Oracle management tools top critical list in quarterly patch party
As part of its quarterly patch release cycle, Oracle will be unleashing 86 of the things on Tuesday, January 15, over half of them critical enough to allow full remote code execution without piffling details like a password. Oracle Patch cycle Roll 'em out "Due to the threat posed by a successful attack, Oracle strongly …
Need a decent SDL
Oracle needs to do what Adobe did, talk to Microsoft and adopt their Secure Development Lifecycle. Oracle is a shambles at its attempts to secure the software it releases.
Re: Need a decent SDL
With Java, I agree. With the RDBMS? I disagree.
Re: Need a decent SDL
@AC You want Oracle to learn from Microsoft about security? Next you will be recommending learning about virtue and purity from a harlot.
Re: Need a decent SDL
Actually, a good point. I've worked for both Oracle and Microsoft, and Oracle in general have pretty poor product management and development process. However the area where they do well is in the RDBMS. But that's not a surprise as it is their core business. Microsoft isn't exactly the perfect company, far from it. But when it comes to having well defined process for the development and production of secure software, they excel.
@Eadon
You've been living under a rock since 2004, I see.

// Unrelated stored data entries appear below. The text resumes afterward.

Crystal; Space group; System; Theory; Remark; Result
Ba3Ti3Al6MoW7; R-3m; -; ML-r2SCAN; -; lowest plasmon 14.2 eV
Ag4Au5Ga; #12; -; ML-r2SCAN; -; unscreened plasma energy of free electrons 7.13 eV
K3Mg2H7; #139; -; ML-r2SCAN; -; cohesive energy 2.21 eV/atom
perovskite erbium chromite; -; -; ML-r²SCAN+U; -; vibrational free energy (100 K) 67.0 meV/atom
LuCu2O4; C2/c; -; ML-r²SCAN shifted to the HSE06 gap; -; efficiency of an ideal solar cell 0.5 μm thick by direct absorption 24.1 %
TlAgPdBr5; #15; -; ML-r²SCAN+rVV10; -; minimum lattice thermal conductivity 0.263 W/(m K)
Ba2Mg2Cu3W2O12; #156; -; ML-r2SCAN; -; Debye temperature of the mean phonon frequency 627 K
SrGa4O7; #31; -; ML-r2SCAN; -; largest longitudinal g 227 mV m/N
EuTm6Al3Co6; Immm; -; ML-r2SCAN; -; elastic constant (C44) 32.2 GPa
Ca3Mg2Pd9; Immm; -; ML-r2SCAN; -; daylight through a 10 nm film 29.7 %
MgZnTe2; #122; Co at the Mg position (Co_Mg), defect formation energy minimized over growth conditions; ML-r²SCAN+rVV10 with HSE06 band edges; further charges may be stable; formation energy with Fermi level at valence band top (charge 0) 0.45 eV
CoIrO4; #65; -; ML-PBE0; -; lead of parallel spins over the best other order -7 meV per magnetic atom
YZr3Ta2Ni12Pt6; #64; -; ML-r2SCAN; -; interband ε2 (1.5 eV) 37.9
TlSrVO4; Pnma; -; ML-r2SCAN; -; distance to the next valence band 0.010 eV
Ra17Sb8TeO38; Pbca; -; ML-r2SCAN; -; electron polaron mass 0.81 m_e
Ag2NiSrF6; P21/c; -; ML-r²SCAN shifted to the HSE06 gap; -; Abbe number 55.0
hafnium tungstate; #198; neutral O monovacancy (V_O); ML-HSE06; -; change of the net moment by a vacancy 0.021 μB
Ca6Zn2Fe3Ir6O22; #166; -; ML-r²SCAN+rVV10; -; largest atomic moment 3.67 μB
AgAlSbSe; #24; -; ML-r²SCAN shifted to the HSE06 gap; -; refractive index at 589 nm 3.30
CaSnCl4; C2/m; -; ML-r²SCAN+rVV10 shifted to the HSE06 gap; -; refractive index at 589 nm 1.99
Ba2Rh5B4; Fmmm; -; ML-r2SCAN; -; reflectance (450 nm) 41.8 %
CaPt2Ga5; #71; -; ML-r2SCAN; -; daylight through a 10 nm film 20.4 %
Cu2MgI4; #121; -; ML-DD-r²SCANH with spin-orbit coupling; -; excess of the least direct gap over the band gap by DD-r2SCANH 0.000 eV
BaLi2V4O12; #125; -; ML-r2SCAN; -; isochoric specific heat at 298 K 0.639 J/(g K)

A lot has changed at Microsoft in the last decade or so where you weren't paying attention. Adobe did indeed learn secure development from Microsoft, and that's why Reader X (as an example) has been pretty much vulnerability free, unlike its bug riddled predecessors.
@tim 68
This Reader X you talk of - not available for Linux I see, as my copy of Adobe's bloat (used for cases when Evince is not OK) seems to be stuck on bug-riddled version 9.
So yes, they have learned from Microsoft by taking a cross-platform product and dropping support for all but Windows and (no doubt reluctantly) MacOS.